Four Corners Property Trust, Inc.
591 Redwood Highway, Suite 1150
Mill Valley, California 94941


Re:    Four Corners Property Trust, Inc.

Ladies and Gentlemen:

We have acted as special tax counsel to Four Corners Property Trust, Inc., a Maryland corporation (the “Company”), in connection with (i) the Company’s registration statement on Form S-3 (the “Registration Statement”), including a base prospectus (the “Base Prospectus”), which provides that it will be supplemented by one or more prospectus supplements, filed on December 5, 2016 with the Securities and Exchange Commission (the “Commission”) under the Securities Act of 1933, as amended (the “Act”) and (ii) the Company’s filing on the date hereof with the Commission of a Current Report on Form 8-K (the “October Current Report”). You have provided us with a draft of the October Current Report in the form in which it will be filed with the Commission.
You have requested our opinion concerning (i) the statements set forth in Exhibit 99.1 to the October Current Report under the caption “United States Federal Income Tax Considerations,” and (ii) certain of the federal income tax consequences to the Company of its election to be treated as a “real estate investment trust” (a “REIT”) under the Internal Revenue Code of 1986, as amended (the “Code”). This opinion is based on various facts and assumptions, and is conditioned upon certain representations made by the Company as to factual matters through a certificate of an officer of the Company and its subsidiaries (the “Officer's Certificate”). This opinion is also based upon the factual representations of the Company concerning its business, properties and governing documents as set forth in the Registration Statement, the Base Prospectus and the October Current Report. For purposes of our opinion, we have not made an independent investigation or audit of the facts set forth in the above referenced documents or in the Officer's Certificate. In rendering this opinion we have assumed the truth and accuracy of all representations and statements made to us that are qualified as to knowledge or belief, without regard to such qualification.
In our capacity as special tax counsel to the Company, we have made such legal and factual examinations and inquiries, including an examination of originals or copies certified or otherwise identified to our satisfaction of such documents, corporate records and other instruments as we have deemed necessary or appropriate for purposes of this opinion. In our examination, we have assumed the authenticity of all documents submitted to us as originals, the genuineness of all signatures thereon, the legal capacity of natural persons executing such documents and the conformity to authentic original documents of all documents submitted to us as copies.
We are opining herein only as to the federal income tax laws of the United States, and we express no opinion with respect to the applicability thereto, or the effect thereon, of other federal laws, the laws of any state or other jurisdiction or as to any matters of municipal law or the laws of any other local agencies within any state.
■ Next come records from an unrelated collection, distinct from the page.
A fitted model's guesses for possibly hypothetical materials (not calculations).

[ML-r²SCAN shifted to the HSE06 gap + spin-orbit coupling] cubic Pb7SnTe8 (Fm-3m, #225): real part of the complex refractive index at 589 nm = 4.81
[ML-r²SCAN+rVV10 shifted to the HSE06 gap] triclinic C11H13B2O2PS (P-1, #2): real part of the complex refractive index at 589 nm = 1.84
[ML-r²SCAN+rVV10 shifted to the HSE06 gap] C16H14F6N4O6S2Se2 (P-1): real part of the complex refractive index at 589 nm = 1.87
[ML-r²SCAN+U shifted to the HSE06 gap] Sr9Al7Cr7Co2O33 (Imma): real part of the complex refractive index at 589 nm = 1.96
A fitted model's guesses for possibly hypothetical materials (not calculations)

## rubidium fluoride (100) deposited on zinc telluride (110)
ML-r²SCAN+rVV10 results
remark: this method failed a lab check
interfacial work of separation: 0.2 J/m²

## Nb (Im-3m), dilute Ag solute
ML-DFT-r2SCAN results
enthalpy of dissolution of the solute from its elemental form: 0.7 eV

## amorphous SiO$_2$–MgO–B$_2$O$_3$ (63.9 mol% SiO$_2$, 31.4 mol% MgO, 4.7 mol% B$_2$O$_3$)
ML-DFT-r2SCAN results
remark: a learned potential made the glass
static dielectric constant ε$_0$: 5.5

## C$_{13}$H$_{18}$BrClO$_3$ (P2$_1$)
ML-DFT-HSE06 results
predicted E$_{gap}$: 5.1 eV

## Ag(111) on BeO(11−20) (wurtzite structure)
ML-r²SCAN+rVV10 with HSE06 band edges results
n-type SBH: 5.0 eV

## alumina covered by crystalline Ir$_3$Ag
ML-DFT-r2SCAN results
remark: a learned potential made the glass; this method failed a lab check
effective work function (EWF): 5.1 eV

## amorphous Ge$_{29}$Sb$_{71}$ (at.%)
ML-r²SCAN with HSE06's shift results
remark: a learned potential made the glass; this method failed a lab check
predicted band gap energy by the Tauc method: 0.3 eV

## titanium hydride (112) deposited on iridium trifluoride (10$\bar{1}$1)
ML-r²SCAN+rVV10 results
remark: this method failed a lab check
interfacial work of separation: 3.5 J/m²

## ZrCl$_2$ in bilayer form
ML-r²SCAN+rVV10 results
remark: this method failed a lab check
work of adhesion: 0.25 J/m²

## Ca$_2$MgWO$_6$ (calcium magnesium tungstate) (P2$_1$/c), (001) surface, from the bulk band edges
ML-DFT-HSE06 results
valence band maximum below the vacuum level: 6.0 eV

## Ga$_3$SbAs$_2$ (C222$_1$), temperature: 300
ML-DFT-r2SCAN results
isotopically pure average lattice thermal conductivity at 300 K (r2SCAN, BTE): 22 W m-1 K-1

## zirconia covered by PdIn
ML-DFT-r2SCAN results
remark: a learned potential made the glass
work of separation with slabs frozen at the interface geometry: 0.6 J/m²

## Hf5Si3 on diamond(001)
ML-DFT-r2SCAN results
areal energy density of the interface: 3.6 J/m²

## Mg$_2$SnO$_4$ (magnesium orthostannate) (Imma), Sn-on-Mg antisite
ML-DD-RSH-CAM results
remark: further charges may be stable
(0/+) defect level above the top of the valence band: 5.5 eV

## Lu$_3$Pt$_3$In$_8$(010) surface (Immm)
ML-DFT-r2SCAN results
surface energy: 0.9 J/m²

## gallium arsenide (001)/HfNi$_2$Ga interface
ML-DFT-r2SCAN results
areal energy density of the interface: 0.7 J/m²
# Neural-network predictions for materials that may not exist (not first-principles results)

| Formula | Space group | Method | Result |
|---|---|---|---|
| triclinic Na₅Ni₃Ba₂O₁₀ | P1̄, no. 2 | ML-r2SCAN+U | electron density of states mass 9 m_e |
| triclinic La₃Nb₄BiS₁₂O₄ | P1̄, no. 2 | ML-r2SCAN shifted to the HSE06 gap | onset of direct absorption at 1 per μm 1.9 eV |
| Gd14Zn8Fe7NiIr2O48 | Cmcm | ML-hybrid DFT (HSE06) | predicted least direct gap 1.3 eV |
| Tl3In3Te3S11 | P2 | ML-r2SCAN+rVV10 | transverse sound speed 1.5 km/s |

Based on such facts, assumptions and representations and subject to the limitations set forth in the Registration Statement, the Base Prospectus, the October Current Report and the Officer's Certificate, it is our opinion that:
1.    Commencing with the Company's taxable year beginning January 1, 2016, the Company has been organized and operated in conformity with the requirements for qualification as a REIT under the Code, and its current and proposed method of operation, as described in the materials discussed above, will enable the Company to continue to meet the requirements for qualification and taxation as a REIT under the Code.
2.     The statements set forth in Exhibit 99.1 to the October Current Report under the caption “United States Federal Income Tax Considerations,” insofar as they purport to summarize certain provisions of the statutes or regulations referred to therein, are accurate summaries in all material respects.
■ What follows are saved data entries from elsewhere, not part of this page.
Estimates, from a fitted model

compound | ML-estimated conductivity effective mass of electrons [m0]
Zr0.324P0.486Te2 is 0.343
CsHgSb is 0.084
AgAl<sub>5</sub>S<sub>8</sub> is 0.54
Zn<sub>0.52</sub>Cr<sub>2</sub>Hg<sub>0.48</sub>Se<sub>4</sub> is 0.190
Ag<sub>0.9</sub>Cu<sub>0.1</sub>Br is 0.280
Zn<sub>2</sub>Ge is 0.140
C<sub>0.1</sub>Ag<sub>0.9</sub>I is 0.297
K<sub>3</sub>Ba<sub>3</sub>InAs<sub>4</sub> is 0.233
# Output of a DFT surrogate for real and hypothetical materials

[ML-r²SCAN, quasi-harmonic to first order] orthorhombic dicalcium germanate (space group Pccn, No. 56): r2SCAN-calculated average linear thermal expansivity at T = 300 K = 8.6 ×10⁻⁶ K⁻¹
[ML-GW (G₀W₀@r²SCAN)] C6H14O4N4S (space group C2/c): estimated bandgap energy = 7.09 eV
[ML-HSE06] SrHfO3 (space group P21/c), (100) surface, from the bulk band edges: ionization energy = 7.05 eV
[ML-r²SCAN] Fe42B44Nb14 glass (remark: a learned potential made the glass): density (d) = 7.02 g/cc
[an ML model of a dielectric-dependent hybrid + spin-orbit coupling] β-Al0.25In0.5Ga1.25O3/β-AlxIn1−xGaO3 (x = 0.5), (001) orientation, at the in-plane lattice constant of β-Al1.25Ga0.75O3 (remark: this method failed a lab check): ΔEv (β-Al0.25In0.5Ga1.25O3 relative to β-Al0.5In0.5GaO3) = -0.05 eV
[ML-r²SCAN+rVV10 with HSE06 band edges] cubic TaAu3S4 (space group P-43m, No. 215), V_Ta defect, in the growth environment that most promotes this defect (remark: further charges may be stable): defect formation enthalpy with the Fermi energy at midgap = 2.43 eV
[ML-r²SCAN] triclinic TlMoLaO6 (space group P-1, No. 2): G-modulus = 33.4 GPa
[ML-r²SCAN] rhombohedral Si3TiCo4 (space group R-3m, No. 166): G-modulus = 106 GPa
[ML-r²SCAN+rVV10 with HSE06 band edges] Cu(111) on rock salt-type SrO(001): barrier height ΦBn = 2.49 eV
[ML-r²SCANh] orthorhombic Hf2Ca3O7 (space group Cmc21, No. 36) (remark: without LO-TO splitting): highest-frequency Γ mode without LO–TO splitting = 775 cm-1
[ML-r²SCAN+rVV10] As22S78 glass (remark: a learned potential made the glass): density (d) = 2.56 g/cc
[ML-r²SCAN] tetragonal HgCu2GeTe4 (space group I-42m, No. 121): enthalpy of formation = -0.15 eV/atom
[ML-r²SCAN] gold in aluminum at 650 K: grain boundary segregation free energy = -0.44 eV
[ML-r²SCAN] ScAl7P8 (space group P3m1), Sc and P on each other's sites, charge: 0: formation energy of a close antisite pair = 4.99 eV
[ML-r²SCAN] AlZr3N2 (space group P63/mmc), neutral Al vacancy, Al-rich: energy of formation = 3.29 eV
[ML-r²SCAN] MgAl2HfN4 (space group I-42m), (102) surface: ionization energy = 4.58 eV
[ML-HSE06] tetragonal arsenic anhydride, Cl_O defect (remark: further charges may be stable): (0/+) charge transition level above the VBM = 3.39 eV
[ML-r²SCAN] Na6Ti2SeO9 (space group P21): hole mass = 13.0 mₑ
[ML-r²SCAN with HSE06 band edges] Zn2SnSiP4 (space group I-4), Al on Si's site (remark: further charges may be stable): (-/0) charge transition level above the VBM = 0.04 eV
[ML-r²SCAN] Pd5B2 contact to Si(001), with Te segregation: interfacial energy = 0.30 J m⁻²
[ML-r²SCAN] Mg2SnGeS4 (space group P31): estimated bandgap energy = 1.57 eV
[ML-r²SCANh] NaNdW2O8 (space group I-4) (remark: without LO-TO splitting): highest-frequency Γ mode without LO–TO splitting = 947 cm-1
[ML-r²SCAN] CsBe2ScF8 (space group R-3), neutral Sc vacancy, Sc-rich: energy of formation = 16.49 eV
[ML-r²SCAN+rVV10] 49.3Ta2O5–35.8GeO2–14.9TiO2 glass (mol%) (remark: a learned potential made the glass): energy of formation = -2.76 eV/atom
[ML-r²SCAN] Ti4C3Pd (space group Pm-3m) (remark: without LO-TO splitting): highest-frequency Γ mode without LO–TO splitting = 644 cm-1
[ML-r²SCAN+rVV10] monoclinic P12H4Cl4Se4 (space group P21/c, No. 14): hole mass = 1.93 mₑ
[ML-HSE06] monoclinic AuBi2AgS3I2 (space group P21/m, No. 11): estimated bandgap energy = 1.41 eV
[ML-r²SCAN] YIr/a-ZrO2 stack, with 2 interfacial O atoms per nm² (remark: a learned potential made the glass; this method failed a lab check): metal gate effective work function = 3.61 eV
[ML-r²SCAN] LaV4Ge8 (space group I-4m2): estimated bandgap energy = 0.00 eV
[ML-r²SCAN] tetragonal ZnNa2GeTe4 (space group I-42m, No. 121): G-modulus = 9.8 GPa
[ML-r²SCAN] orthorhombic Pd3Dy3P8 (space group Immm, No. 71), (1 0 0) face: work function = 4.39 eV
[ML-r²SCAN] orthorhombic CuNi2Sr2 (space group Imm2, No. 44): bulk modulus B = 52 GPa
Predictions of a model fitted to DFT (not calculations)

## LaPd3Be2 (P6_3/mmc, No. 194), (10-10) surface plane
ML-r2SCAN results
work function: 3.55 eV

## CeAgGa2 (Cmcm), (131) surface
ML-r2SCAN results
work function: 3.67 eV

## NbW6Mo (P-62m, No. 189), (11-21) surface plane
ML-r2SCAN results
work function: 4.45 eV

## Ca4Cd3Pb (I4/mmm, No. 139), (112) surface plane
ML-r2SCAN results
work function: 3.02 eV

## Ge2Te (Pmma, No. 51), (111) surface plane
ML-r²SCAN+rVV10 results
work function: 4.50 eV

## Ca4TiIr6Ru2Rh2 (P2_1/m, No. 11), (102) surface plane
ML-r2SCAN results
work function: 3.57 eV

## LiCu2Sn (P6_3/mmc, No. 194), (0001) surface plane
ML-r2SCAN results
work function: 2.74 eV

## Hf2NbGe2 (P4/mbm), (211) surface
ML-r²SCAN+rVV10 results
work function: 4.13 eV

## Y2NbC3 (P-3m1, No. 164), (10-12) surface plane
ML-r2SCAN results
work function: 3.36 eV

## Mg4Ag2In5 (P2/m, No. 10), (10-1) surface plane
ML-r2SCAN results
work function: 4.05 eV

## Sr3NpO (Pm-3m), (210) surface
ML-r2SCAN results
work function: 2.64 eV

## TiMo (P4/nmm, No. 129), (102) surface plane
ML-r2SCAN results
work function: 4.48 eV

ML-r2SCAN meta-GGA predicts that a (0001) slab of GaGe<sub>2</sub>S (space group No. 166) has an ionization energy of 5.11 eV.
ML-r2SCAN meta-GGA predicts that the (10-14) surface of DyAl(ScO3)2 (space group R-3) (remark: 4f levels left out) has an ionization energy of 6.41 eV.
ML-r2SCAN+rVV10 gives a (11-20) slab of ordered CdTe<sub>0.8</sub>S<sub>0.2</sub> (space group No. 160) an ionization energy of 5.64 eV.
ML-r2SCAN meta-GGA predicts that a (10-17) slab of Mg<sub>4</sub>ON<sub>2</sub> (space group No. 160) has an ionization energy of 3.69 eV.
ML-r2SCAN meta-GGA gives a (0 1 0) slab of PbCoRuO<sub>5</sub> (space group No. 14) an ionization energy of 5.24 eV.
ML-r2SCAN meta-GGA gives the (113) surface of TiVCo2SnBi (space group P-4m2) an ionization energy of 4.28 eV.
ML-r2SCAN meta-GGA predicts that the (10-14) surface of NaAlSi3Te8 (space group R-3m) has an ionization energy of 5.22 eV.
ML-r2SCAN+U+rVV10 gives a (1 0 -1) slab of CuMo<sub>2</sub>SbO<sub>8</sub> (space group No. 15) an ionization energy of 5.90 eV.
ML-r2SCAN meta-GGA predicts that the (001) surface of Sr2GeO4 (space group P21/c) has an ionization energy of 4.62 eV.
ML-r2SCAN meta-GGA gives a (0001) slab of GaRhF<sub>6</sub> (space group No. 148) an ionization energy of 7.57 eV.
ML-r2SCAN meta-GGA gives a (1 0 0) slab of KNbO<sub>2</sub>(SeO<sub>4</sub>)·H<sub>2</sub>O (space group No. 14) an ionization energy of 6.85 eV.
ML-r2SCAN+rVV10 gives the (100) surface of Cd2Sn3Te2Se5S4 (space group P213) an ionization energy of 5.55 eV.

compound, space group, theory, elastic constant C13 [GPa]
Ga3Pt4K2Si, P-4m2, ML-DFT-r2SCAN, 70
Sr2NiRu3Si2, P4mm, ML-DFT-r2SCAN, 35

No opinion is expressed as to any matter not discussed herein.
This opinion is rendered to you as of the date of this letter, and we undertake no obligation to update this opinion subsequent to the date hereof. This opinion is based on various statutory provisions, regulations promulgated thereunder and interpretations thereof by the Internal Revenue Service and the courts having jurisdiction over such matters, all of which are subject to change either prospectively or retroactively. Any such change may affect the conclusions stated herein. Also, any variation or difference in the facts from those set forth in the Registration Statement, the Base Prospectus, the October Current Report or the Officer’s Certificate may affect the conclusions stated herein. The Company’s qualification and taxation as a REIT depend upon the Company’s ability to meet the various qualification tests imposed under the Code, including through actual annual operating results, asset composition, distribution levels and diversity of stock ownership, the results of which have not been and will not be reviewed by Latham & Watkins LLP. Accordingly, no assurance can be given that the actual results of the Company’s operation for any particular taxable year will satisfy such requirements. In addition, the opinion set forth above does not foreclose the possibility that the Company may have to pay a deficiency dividend, or an excise or penalty tax, which could be significant in amount, in order to maintain its REIT qualification.
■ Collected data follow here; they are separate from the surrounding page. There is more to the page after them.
triclinic Si11H12ClF3N2O2RuS in P-1 by ML-r2SCAN+rVV10 shifted to the HSE06 gap -> ideal PCE at 0.5 μm absorber thickness (direct transitions only) 0.6 %
monoclinic LiCa2SbCl8 in P2/m by ML-r2SCAN+rVV10 shifted to the HSE06 gap -> ideal PCE at 0.5 μm absorber thickness (direct transitions only) 0.1 %
rhombohedral sodium stannite in R3m by ML-r2SCAN shifted to the HSE06 gap -> ideal PCE at 0.5 μm absorber thickness (direct transitions only) 3.3 %
triclinic Zn6Ni3Ag10Rh4Pb3F48 in P-1 by ML-r2SCAN shifted to the HSE06 gap + SOC -> ideal PCE at 0.5 μm absorber thickness (direct transitions only) 12.0 %
triclinic AuTa2F12 in P-1 by ML-r2SCAN+rVV10 shifted to the HSE06 gap -> ideal PCE at 0.5 μm absorber thickness (direct transitions only) 0.5 %
monoclinic C11H18F3NO3 in P21/m by ML-r2SCAN+rVV10 shifted to the HSE06 gap -> ideal PCE at 0.5 μm absorber thickness (direct transitions only) 0.0 %
rhombohedral Cu2TcCl6 in R-3 by ML-r2SCAN+rVV10 shifted to the HSE06 gap -> ideal PCE at 0.5 μm absorber thickness (direct transitions only) 24.2 %
hexagonal Ba3ScRu2O9 in P63/mmc by ML-r2SCAN shifted to the HSE06 gap -> ideal PCE at 0.5 μm absorber thickness (direct transitions only) 25.3 %
monoclinic N9F6CrO3 in P21/m by ML-r2SCAN+rVV10 shifted to the HSE06 gap -> ideal PCE at 0.5 μm absorber thickness (direct transitions only) 0.4 %
rhombohedral SrNi3Sn4O10 in R32 by ML-r2SCAN shifted to the HSE06 gap -> ideal PCE at 0.5 μm absorber thickness (direct transitions only) 14.0 %
tetragonal Ba8AgBi5 in I-4 by ML-r2SCAN+rVV10 shifted to the HSE06 gap -> ideal PCE at 0.5 μm absorber thickness (direct transitions only) 27.8 %
orthorhombic Ba2ZnBiSb in Cmc21 by ML-r2SCAN+rVV10 shifted to the HSE06 gap -> ideal PCE at 0.5 μm absorber thickness (direct transitions only) 16.5 %
triclinic CoSb2O3I2 in P-1 by ML-r2SCAN+U+rVV10 shifted to the HSE06 gap -> ideal PCE at 0.5 μm absorber thickness (direct transitions only) 5.4 %
monoclinic CdAg(SeO3)2 in C2/c by ML-r2SCAN shifted to the HSE06 gap -> ideal PCE at 0.5 μm absorber thickness (direct transitions only) 20.8 %
Rb3AgRu2O8 in P-3m1 by ML-r2SCAN shifted to the HSE06 gap -> ideal PCE at 0.5 μm absorber thickness (direct transitions only) 7.7 %
C2H3KN8S2 in P-1 by ML-r2SCAN+rVV10 shifted to the HSE06 gap -> ideal PCE at 0.5 μm absorber thickness (direct transitions only) 0.1 %
monoclinic Sr2ReVO6 in C2/c by ML-r2SCAN+U shifted to the HSE06 gap -> ideal PCE at 0.5 μm absorber thickness (direct transitions only) 25.6 %
Zn2VS(PS4)2 in I4cm by ML-r2SCAN+U shifted to the HSE06 gap -> ideal PCE at 0.5 μm absorber thickness (direct transitions only) 4.5 %
orthorhombic ordered Sn0.75Ge0.25Te0.5Se1.5 in Pbcn by ML-r2SCAN+rVV10 shifted to the HSE06 gap -> ideal PCE at 0.5 μm absorber thickness (direct transitions only) 22.6 %
monoclinic Bi6ZnO8(SeO4)2 in C2 by ML-r2SCAN shifted to the HSE06 gap + SOC -> ideal PCE at 0.5 μm absorber thickness (direct transitions only) 0.3 %
Ca8ZrTi7Fe16O48 in R3 by ML-r2SCAN+U shifted to the HSE06 gap -> ideal PCE at 0.5 μm absorber thickness (direct transitions only) 0.7 %
monoclinic LuTa3O9 in P21/m by ML-r2SCAN shifted to the HSE06 gap -> ideal PCE at 0.5 μm absorber thickness (direct transitions only) 0.0 %
orthorhombic Lu2PoS2 in Immm by ML-r2SCAN+rVV10 shifted to the HSE06 gap -> ideal PCE at 0.5 μm absorber thickness (direct transitions only) 7.9 %
rhombohedral potassium hexafluorophosphate in R-3 by ML-r2SCAN shifted to the HSE06 gap -> ideal PCE at 0.5 μm absorber thickness (direct transitions only) 0.0 %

A fitted model's guesses for materials that may not exist (not simulated directly)

Q: What does ML-r2SCAN give for Hg₂O₅Pd₂ (#74)?
A: The DOS at the Fermi level is 0.146 per eV per atom.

| Compound | Symmetry | Method | Valence-band spin splitting Δv [meV] |
|---|---|---|---|
| SrLaCsO3 | P21/m | ML-r2SCAN with spin–orbit coupling | 0.0 |
| SnSbS2Cl | P21/m | ML-r2SCAN with spin–orbit coupling | 0.0 |
| CsLi2Tl2AgBi3Cl16 | Fdd2 | ML-r2SCAN with spin–orbit coupling | 3.0 |
| K6Br5Cl | C2/m | ML-r2SCAN with spin–orbit coupling | 0.0 |
| Ge24H32Cl6O2S4 | P-1 | ML-r2SCAN with spin–orbit coupling | 0.0 |
| BiRbK2Br6 | P21/c | ML-r2SCAN with spin–orbit coupling | 0.0 |
| HgK4I6 | P4/mnc | ML-r2SCAN with spin–orbit coupling | 0.0 |
| C6H15BaO13S3 | P-1 | ML-r2SCAN with spin–orbit coupling | 0.0 |
| Zn3CaBa2S6 | Pbcn | ML-r2SCAN with spin–orbit coupling | 0.0 |
| Bi2K7C3S3N2O7 | P21 | ML-r2SCAN with spin–orbit coupling | 2.1 |
| Tl2AgSbCl6 | Fm-3m | ML-r2SCAN with spin–orbit coupling | 0.0 |
| PbTe6O13 | R-3 | ML-r2SCAN with spin–orbit coupling | 0.0 |
| Sr6AgSbO17 | Pnma | ML-r2SCAN with spin–orbit coupling | 0.0 |
| KIO2F2 (potassium difluorodioxoiodate) | Cmcm | ML-r2SCAN with spin–orbit coupling | 0.0 |
| MnSr2Te3 | Pnma | ML-r2SCAN with spin–orbit coupling | 0.0 |
| HgCs2GeTe4 | Fddd | ML-r2SCAN with spin–orbit coupling | 0.0 |
| CdK3SbBr8 | I4/mcm | ML-r2SCAN with spin–orbit coupling | 0.0 |
| BiP3O9 (bismuth metaphosphate) | C2221 | ML-r2SCAN with spin–orbit coupling | 0.7 |
| HfZr7S4N8 | Pmc21 | ML-r2SCAN with spin–orbit coupling | 0.0 |
| Cs6I5F | C2/m | ML-r2SCAN with spin–orbit coupling | 0.0 |
| CaAgO2 | C2/m | ML-r2SCAN with spin–orbit coupling | 0.0 |
| CsLuZnTe3 | Cmcm | ML-r2SCAN with spin–orbit coupling | 0.0 |
| Ba4SbAs7S24 | Cc | ML-r2SCAN with spin–orbit coupling | 0.7 |
| UCa2Cs2S6 | C2/m | ML-r2SCAN with spin–orbit coupling | 0.0 |
| AgZnPO4 | I-4 | ML-r2SCAN with spin–orbit coupling | 37.7 |
| C17H13PO3 | P-1 | ML-r2SCAN with spin–orbit coupling | 0.0 |
| AlPaSc2Sb2O13 | P-1 | ML-r2SCAN with spin–orbit coupling | 0.0 |
| ZnAl2O7B2 | R32 | ML-r2SCAN with spin–orbit coupling | 0.0 |
| IrCoNb2Si2 | Pm | ML-r2SCAN with spin–orbit coupling | 0.1 |
| GaCuF6 | R-3 | ML-r2SCAN with spin–orbit coupling | 0.0 |
| C14H10IN | Cc | ML-r2SCAN with spin–orbit coupling | 4.8 |
| Zr2HfRb6Br3F15 | Pnma | ML-r2SCAN with spin–orbit coupling | 0.0 |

This opinion is for your benefit in connection with the Registration Statement and the October Current Report and may be relied upon by you and by persons entitled to rely upon it pursuant to the applicable provisions of the Act. We consent to your filing this opinion as an exhibit to the Registration Statement and to the reference to our firm contained in the October Current Report under the headings “United States Federal Income Tax Considerations” and “Legal Matters.” In giving such consent, we do not thereby admit that we are in the category of persons whose consent is required under Section 7 of the Act or the rules and regulations of the Commission thereunder.